Unit Name | State | Separate Registration required | Mandatory/ Optional |
A | W.B | No | Combined Registration can be taken in the name of either A or B or C. However, X can voluntary take separate registration for A, B &C. |
B | W.B | No | |
C | W.B | No | |
D | Bihar | Yes | Mandatory |
E | Jharkhand | Yes | Mandatory |
- There will be PAN based registration number for each person. It means PAN is mandatorily required for registration.
- However, a non-resident taxable person may be granted registration on the basis of any other document as may be prescribed and a unique identification number (UIN) will be granted to them instead of GST number.
- A unique identification number (UIN) will also be granted to Govt Department for inter unit movement of goods/services where no sale is involved.
- Casual Taxable Person means a person who occasionally (ranging from few days to maximum 90 days) undertakes transactions in a taxable territory where he has no fixed place of business.
- Example: – Mr. X having fixed place of business in Kolkata got an opportunity to participate in a trade fare in Jaipur. The fare will continue for a month.
In the normal course of business, Mr X would have to charge IGST if would have done billing from Kolkata. However, In this scenario, Mr X needs to do local billing & has to charge CGST & SGST instead of IGST. So, Mr X has to apply for GST registration in Jaipur as Casual Taxable person since fare would not last for more than 90 days.
- Separate registration is required for ISD where office is not treated as business vertical
Exemption from registration
- A person supplying only Goods/services which are either not taxable or exempted
- an agriculturist shall not be considered as a taxable person and shall not be liable for registration.
- Any other person as notified by government.
Taxpayers with an aggregate turnover in a financial year up to Rs. 1.5 cr for supply of goods (for north east states & Himachal Pradesh limit is 75 lacs) shall be eligible for composition levy. However, for supply of service, this limit is 50 lakhs irrespective of state.
Under the scheme, a taxpayer shall pay tax as a percentage of his turnover during the year ranging between 1% & 6% depending on goods/services.
A tax payer opting for composition levy shall not collect any tax from his Customers.
- Following categories of persons not eligible for composition scheme:
- Person making inter- state supplies or paying tax on reverse charge basis
- Manufacturer of ice cream, pan masala, or tobacco
- Casual taxable person or non-resident taxable person
- Supplier supplying goods through an e-commerce operator
- A tax payer opting for composition levy shall not avail input tax credit.
- This scheme is optional
- This scheme is applicable for all business vertical of the organization. It means that if one unit avails composition scheme, other unit will automatically falls under composition scheme subject to turnover criteria.
Treatment of import
- Imports of Goods and Services will be treated as inter-state supplies and IGST will be levied on import of goods and services into the country.

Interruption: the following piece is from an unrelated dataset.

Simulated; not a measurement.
{"formula": "W2Ni3Ir4", "space_group": "C2/m", "property": "orbital make-up of the electronic states", "method": {"name": "r²SCAN, with Löwdin's projections of the states", "program": "our DFT code", "known_error": "In our tests on 61 crystals, our DFT code and VASP agreed within 0.05 eV on a centre and 1 point on a share nine times in ten, but another choice of orbitals often changes a share by 10 to 60% of itself, and typically moves a centre by 0.1 eV, or by 0.3 for an early metal's d and 0.7 for a metal's p."}, "notes": ["Our DFT code projects the states on free atoms' orbitals, made orthogonal by Löwdin's method, and our own script averages over energy, so counts and shares are approximate.", "A shell's centre is the mean energy of the middle 80% of its filled states, over all its element's atoms, and its marks are the means around their 10% and 90% points. Its count includes its share of the bonds, so a formally empty shell has one too.", "Energies are from the Fermi level, and states are counted down to −12 eV, or −17 for W 5d. A shell may have gaps between its marks, so its centre is a mean and needn't be a level. Weight in a distant band can pull a mark far out, and the centre too.", "Densities of states are of both spins, and are converged to about 5%, except beside narrow peaks and in dips. Those at the Fermi level are averaged over about 0.1 eV, so beside a steep edge they take in its tail.", "The rest of the states lies in shells that aren't named, such as most elements' outer s, or in no orbital, as between the atoms. Most metals' empty p shells aren't projected on, so their neighbours' counts and shares take in part of that weight.", "These states are calculated without spin–orbit coupling, which would split Ir 5d and W 5d."], "values": {"filled_shells": {"W 5d": {"electrons_per_atom": 4.9, "centre_eV": -3.64, "lower_mark_eV": -6.3, "upper_mark_eV": -0.9}, "Ni 3d": {"electrons_per_atom": 8.8, "centre_eV": -1.95, "lower_mark_eV": -4.2, "upper_mark_eV": -0.5}, "Ir 5d": {"electrons_per_atom": 7.9, "centre_eV": -3.73, "lower_mark_eV": -6.1, "upper_mark_eV": -0.9}}, "states_at_the_fermi_level_per_eV_per_atom": 0.92, "mean_states_per_eV_per_atom_in_ranges_from_the_fermi_level": {"−1.5 to 0 eV": 1.31, "−0.3 to 0 eV": 1.11, "0 to 0.3 eV": 0.76, "0 to 1.5 eV": 0.58}, "shares_at_the_fermi_level_percent": {"Ni 3d": 40, "Ir 5d": 38, "W 5d": 13, "the rest": 9}, "states_at_the_fermi_level_per_eV_per_atom_of_its_element": {"W 5d": 0.56, "Ni 3d": 1.11, "Ir 5d": 0.78}}, "structure": {"cell": {"a": 8.399, "b": 3.79, "c": 7.9, "beta": 107.13}, "sites": [["W", "4i", 0.3305, 0, 0.7748], ["Ni", "2a", 0, 0, 0], ["Ni", "4i", 0.3313, 0, 0.4481], ["Ir", "4i", 0.0053, 0, 0.3388], ["Ir", "4i", 0.3385, 0, 0.1128]], "relaxed_in": "r²SCAN", "starting_structure": "a calculated one from the Alexandria database"}, "ground_state": {"method": "r²SCAN", "program": "our DFT code", "energy_above_hull_meV_per_atom": 71, "magnetic_order": "none"}, "notes_on_the_results": {"notes": ["Within 1.5 eV of the Fermi level the density of states, per eV and atom and averaged over about 0.1 eV, is highest (1.75) at −1.25 eV. Within 1.5 eV of the Fermi level it is lowest (0.37) at +1.00 eV."]}, "run_times": {"this_property": ["Our DFT code, r²SCAN single point with density of states (9 atoms, 500 k-points, 3,249-point k-mesh for the density of states): 66 s on 16 vCPUs (Intel Xeon)."]}}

- Apart from IGST, Basic custom duty & surcharge thereon will be charged at the time of import since BCD is out of GST.
Treatment of Export
- Like present taxation system, no tax will be payable on exports of goods or services.
- However, credit of input tax credit will be available and same will be adjusted with output tax/ refunded to the exporters.
Concluding Note
GST is still in an evolving stage even after four years of implementation from 2017. However, from the above article, I have tried to give an overview of what is GST and how does it works? Though Government has taken care of lot of pain area but I feel there is scope of improvement & simplification. Hope, this will be taken care in coming days & we will be progressed one more step in achieving target of 3 trillion economy.